8200 refuseniksTel Aviv, September 14 – A letter from a group of disgruntled intelligence corps reservists refusing further participation in duties that they claim treat Palestinians with unnecessary harshness has prompted a public outcry and caused the Israeli military to call off a highly touted training course in insubordination.

More than 40 reserve soldiers who serve in the critical intelligence Unit 8200 signed a public letter announcing their intention not to return to serve, in protest over assignments that, according to the letter, involved abusive  treatment of Palestinian residents in those locations. The reaction of the defense establishment was swift, denouncing the attitude of the self-styled “refuseniks” in questioning the military necessity of assignments and in taking their complaint to the media instead of the military or political leadership, a move that plays into Israel’s enemies on the battlefield and in the public arena. As a result, the IDF has removed from its training curriculum a component that teaches soldiers how to disobey direct orders.

The course, called Officer Capacity and Honor Enhancement for Reservists in Israel (OCHER Yisrael), has been an essential element of training since the 1980’s. It was originally conceived as a vehicle for keeping the disciplinary arm of the forces at peak levels of performance by maximizing the number of soldiers undergoing court martial and imprisonment. The IDF is generally considered the world’s most combat-tested army as a result of its many wars over its relatively short existence, and then-Chief-of-Staff Raphael Eitan instructed the military to exploit that phenomenon throughout the service to ensure efficient and effective performance even in non-combat units.

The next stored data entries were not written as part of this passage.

Computed values

MgPb3Se2Te2 (Cmmm) by BEEF-vdW → volume 31.5 Å³ per atom
Co2AgRu4 (Imm2) by GGA-PBEsol → volume 13.0 Å³ per atom
Pb2HfNbO6 (P4/mmm), ordered P4/mmm structure with 33% unlike-atom pairs by CHGNet 0.3.0 (machine-learned potential) → volume 14.1 Å³ per atom
Cs2FeF5 (P4/mmm) by PET-OMat-S (machine-learned potential) → volume 23.0 Å³ per atom
LaLuAsBi (R3m) by r²SCAN → volume 29.5 Å³ per atom
InSeI (P3m1) by r²SCAN+D3(BJ) → volume 31.2 Å³ per atom [experimental value: InSeI (I41/a): volume 36.45 Å³/atom (diffraction)]
TaNbGe (P-62m) by GGA-PBEsol → volume 16.6 Å³ per atom
ordered KRu2As1.5P0.5 (Amm2) by SevenNet-l3i5 (machine-learned potential) → volume 21.7 Å³ per atom
C6H4BCl3N2Se (C2/m) by HSE06+D3(BJ) → volume 14.2 Å³ per atom [experimental value: volume 14.43 Å³/atom (296 K, diffraction)]
PbSnS2 (Amm2) by rev-vdW-DF2 → volume 26.4 Å³ per atom
hcp krypton, external pressure of 1.5 GPa by BEEF-vdW → volume 42.5 Å³ per atom
Sn2ZrPbO6 (P4mm), external pressure of 5 GPa by MACE-MPA-0+D3(BJ) (machine-learned potential) → volume 13.9 Å³ per atom
In7P2As3Sb2 (R3m), +0.5% uniaxial strain along [0001] by GGA-PBEsol → volume 29.2 Å³ per atom
Ba3Mg2Cu2Bi4 (P-3m1), under biaxial strain of +1% in the (0001) plane by vdW-DF2 → volume 36.0 Å³ per atom
C10H8Br2Cl2N2Pt (P-1) by rVV10 → volume 12.8 Å³ per atom [experimental value: volume 13.07 Å³/atom (150 K, diffraction)]
ordered SiS1.5Se0.5 (P-1), ordered P-1 structure with 50% unlike-atom pairs by rev-vdW-DF2 → volume 25.1 Å³ per atom
AuPbTeF (P4/nmm) by GGA-PBEsol → volume 21.5 Å³ per atom
U2NiZnSn2 (P-6m2), under biaxial strain of +3% in the (0001) plane by SevenNet-l3i5 (machine-learned potential) → volume 20.9 Å³ per atom
Cu2SnSe2Te (Imm2) by GGA-PBEsol → volume 24.3 Å³ per atom
titanium mononitride (P63/mmc) by MACE-MPA-0 (machine-learned potential) → volume 9.9 Å³ per atom [experimental value: TiN (Fm-3m): volume 9.51 Å³/atom (diffraction)]
Y4P3Bi (Pm-3m) by SOGGA11 → volume 25.5 Å³ per atom
C18H4Cl4As4S4 (P-1), -3% uniaxial strain along [001] by r²SCAN+D4 → volume 16.0 Å³ per atom
Sr2BiSbO6 (R-3) by HSE → volume 14.8 Å³ per atom
β-lead(IV) oxide (P42/mnm), under biaxial strain of +3% in the (001) plane by SCAN+rVV10 → volume 14.5 Å³ per atom [experimental value: unstrained PbO2 (P42/mnm): volume 13.88 Å³/atom (diffraction)]
Y5ScSb6 (C2/m), under biaxial strain of -0.75% in the (001) plane by r²SCAN → volume 29.0 Å³ per atom
zeta phase FeZn13 by HSEsol → volume 13.9 Å³ per atom [experimental value: volume 14.66 Å³/atom (293 K, diffraction)]
Rb2RuF6 (P-3m1) by DFT-LDA → volume 14.2 Å³ per atom
K2CaPbBr6 (Fm-3m) by B3LYP → volume 41.2 Å³ per atom
carbon dioxide (P42/mnm), external pressure of 1 GPa by vdW-DF3-opt1 → volume 12.5 Å³ per atom [experimental value: CO2 (Pa-3) at ambient pressure: volume 14.82 Å³/atom (150 K, diffraction)]
CrNi3S4 (P-43m) by r²SCAN → volume 17.3 Å³ per atom
Cd6TeSe5 (P1) by PET-OMat-S (machine-learned potential) → volume 27.4 Å³ per atom
Rb2LaReN4 (I-4) by GGA-PBEsol → volume 21.1 Å³ per atom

OCHER Yisrael began as a course for junior officers, but its success was limited until the program began training newer recruits better suited to outright insubordination. Once that phase began in 1990, the brigs and other detainment facilities were filled almost to capacity with soldiers charged with disobeying orders, a situation that finally gave the Military Police the experience necessary to optimize the performance of tasks such as barking, sneering, and engaging in over-aggressive behavior to compensate for not being fit or intelligent enough to serve in a combat role.

However, the recent spate of disobedience with political overtones has the IDF senior staff questioning the strategic value of the course, which may constitute more of a liability than an asset in the current international climate. “In its first two decades the OCHER Yisrael training course reliably produced the kind of insubordination that all armies face from time to time,” said military commentator Ron Ben-Yishai of Yediot Acharonot. “It also had a healthy side-effect of causing soldiers to think outside the box and to devise new, previously unconsidered ways of approaching all sorts of challenges. But now some graduates have gotten out of hand, and they’re challenging the very assumption that an army should actually engage in missions to defend the country’s citizenry if a bunch of bourgeois declare that they, being more moral than everyone else, have decided not to participate.”

Ben-Yishai refused to speculate on what, if any, disciplinary measures await the refuseniks of Unit 8200, but suggested leaving them unarmed in the midst of the population for whom they express so much humanitarian concern.